I first heard about the book and its author from an episode of The Daily Show last November. Looking at Jake Adelstein’s relaxed demeanour and boyish looks, one would never guess him to be a grizzled veteran reporter well-versed in the workings of the Japanese underworld, but the interview did leave a strong enough impression that I eventually bought a copy of his book. Being the cheap bastard that I am, I of course waited for the paperback release, which is why I am only now writing this review nine months after his Daily Show plug.

Tokyo Vice

I picked up Tokyo Vice without any high expectations. After all, what could a Jewish-American guy possibly manage to uncover about Japan’s crime syndicates, even if he is the first foreign journalist to ever be admitted to the Tokyo Metropolitan Police press club (which is only opened to the Japanese press)? Japan society at large is well-known for its insular nature, much less the secretive yakuza groups with their mystical rituals and honour codes.

As a result, I had expected Tokyo Vice to be a compilation of humorous quirky anecdotes from Adelstein’s time as a reporter there, perhaps only slightly more in-depth and insightful than the typical Japan-is-so-weird drivels that are a dim a dozen at Kinokuniya. There is certainly some fluff of that nature present in Tokyo Vice, but the book is much more personal and serious than that.

The central point behind the book is a record of Adelstein’s journey from an aspiring reporter to a veteran journalist who managed to uncover a huge scoop about how Tadamasa Goto, a then-powerful crime lord in Tokyo, managed to obtain a US visa to receive a liver transplant at UCLA, despite being on ICE‘s blacklist for trafficking and money laundering. The result of his investigation was shunned by the Japanese media, including his own employer the Yomiuri Shinbun, but eventually caught the public’s attention when Los Angeles Times and The Washington Post agreed to publish the story after verifying it with the FBI. He and his family were then put under police protection, while Goto was eventually forced out of his organization (and conveniently became a Buddhist monk while under criminal investigation) as a result of the ensuing scandal. It’s the stuff of TV and movies.
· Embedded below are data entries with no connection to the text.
First-principles data

Formula, Symmetry, System, Theory, Result, lab value
8H-zinc monosulfide, "P6_3mc, no. 186", +1.5% [0001] uniaxial strain, PBE, lattice parameter along the a axis 3.835 angstrom; lattice constant c 25.54 angstrom; ρ 3.979 g cm⁻³; average distance from each atom to its closest neighbor 2.360 angstrom; distance from sulfur to the closest atom in its first coordination shell 2.360 angstrom; longest S–neighbour distance in the first coordination sphere 2.378 angstrom, "unstrained ZnS (8H, P63mc): a = 3.82, c = 24.96 Å; unstrained ZnS (wurtzite, P63mc): density 4.09 g/cm³ (natural mineral)"
Sn4SiGe3, P3m1, -1.5% biaxial strain in the (0001) plane, PBEsol, lattice parameter along the a axis 4.221 angstrom; lattice constant c 14.28 angstrom; ρ 5.430 g cm⁻³; average distance from each atom to its closest neighbor 2.556 angstrom; distance from germanium to the closest atom in its first coordination shell 2.460 angstrom; longest Ge–neighbour distance in the first coordination sphere 2.648 angstrom, -
Co3Ga9Sm2, "Cmcm, no. 63", -, PBE, lattice parameter along the a axis 12.82 angstrom; unit-cell edge length b 7.447 angstrom; lattice constant c 9.529 angstrom, -
ZnO (zinc monoxide), "F-43m, no. 216", -, LDA, lattice parameter along the a axis 4.504 angstrom; ρ 5.916 g cm⁻³; average distance from each atom to its closest neighbor 1.950 angstrom, "a = 4.463 Å (zinc blende); ZnO (zincite, P63mc): density 5.68 g/cm³ (specific gravity)"
chalcopyrite copper indium disulfide, -, +1.5% [110] uniaxial strain, PBEsol, lattice parameter along the a axis 5.530 angstrom; lattice constant c 10.94 angstrom; ρ 4.814 g cm⁻³; average distance from each atom to its closest neighbor 2.340 angstrom; distance from indium to the closest atom in its first coordination shell 2.486 angstrom; longest In–neighbour distance in the first coordination sphere 2.490 angstrom, "unstrained CuInS2 (chalcopyrite, I-42d): a = 5.52 Å (300 K); unstrained CuInS2 (roquesite, I-42d): density 4.74 g/cm³ (X-ray density)"
AlGa3N4, "Pm, no. 6", pressure: 20 GPa, PBEsol, lattice parameter along the a axis 4.994 angstrom; unit-cell edge length b 3.075 angstrom; lattice constant c 5.321 angstrom; ρ 5.938 g cm⁻³; average distance from each atom to its closest neighbor 1.864 angstrom; distance from aluminum to the closest atom in its first coordination shell 1.841 angstrom, -
Pt2SSe3, P21/m, -1.5% uniaxial strain along [001], PBE+D3(BJ), lattice parameter along the a axis 4.858 angstrom; unit-cell edge length b 7.470 angstrom; lattice constant c 6.350 angstrom; ρ 9.501 g cm⁻³; average distance from each atom to its closest neighbor 2.456 angstrom; distance from platinum to the closest atom in its first coordination shell 2.399 angstrom, -
Ga3InN4, "R-3m, no. 166", pressure: 20 GPa, PBEsol, lattice parameter along the a axis 2.982 angstrom; lattice constant c 29.38 angstrom; ρ 8.368 g cm⁻³; average distance from each atom to its closest neighbor 2.092 angstrom; mean Ga-site bond distance (CN = 6) 2.078 angstrom, -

With the popularity of Japanese pop culture, there are many people who dream of studying or working in Japan. But it is actually extremely difficult for a foreigner to enter the Japanese education and corporate systems (which are really one and the same). Most foreigners who do manage to find a living in Japan do so more or less detached from its integrated corporate employment machine (e.g. running a restaurant, working for a foreign MNC, teaching English).

The fact that Adelstein, who is neither Korean nor Chinese (the two foreign groups with the best chance at integration), managed to graduate from Sophia University (one of the top private universities in Japan) and find employment as a full-time Yomiuri Shinbun reporter (a complex process of interviews and standardized testing that only a native can navigate) is a pretty amazing feat by itself. The fact that he managed to not only find a way in but to get to places as an American that even Japanese journalists find difficult accessing is simply unimaginable. The perspective of Japan he offers is nuanced and eye-opening. This is not your typical American travelogue of Japan.

The story that has everything you want from a crime thriller: the murders, the sex, the threats, the corruptions, the battles lost and won. It’s all there, only much more real. Adelstein’s vivd recollection of the many encounters he had has a reporter — with police officers, yakuza bosses, fellow journalists, sex workers — brings his story to life and gives reader a rare matter-of-fact glimpse into a world that, shrouded in the mysticism accorded to it by popular fiction, often seems surreal to those of us living more mundane lives.

Toyko Vice is a hard look at a seldom-seen reality with its share of bitterness and humanity, with the occasional life lesson and a dash of seasoned sentimentality. In a way, it is even inspirational. It is the kind of book that makes me feel that the world out there is a lot bigger than me (and also makes me kind of want to become a journalist.)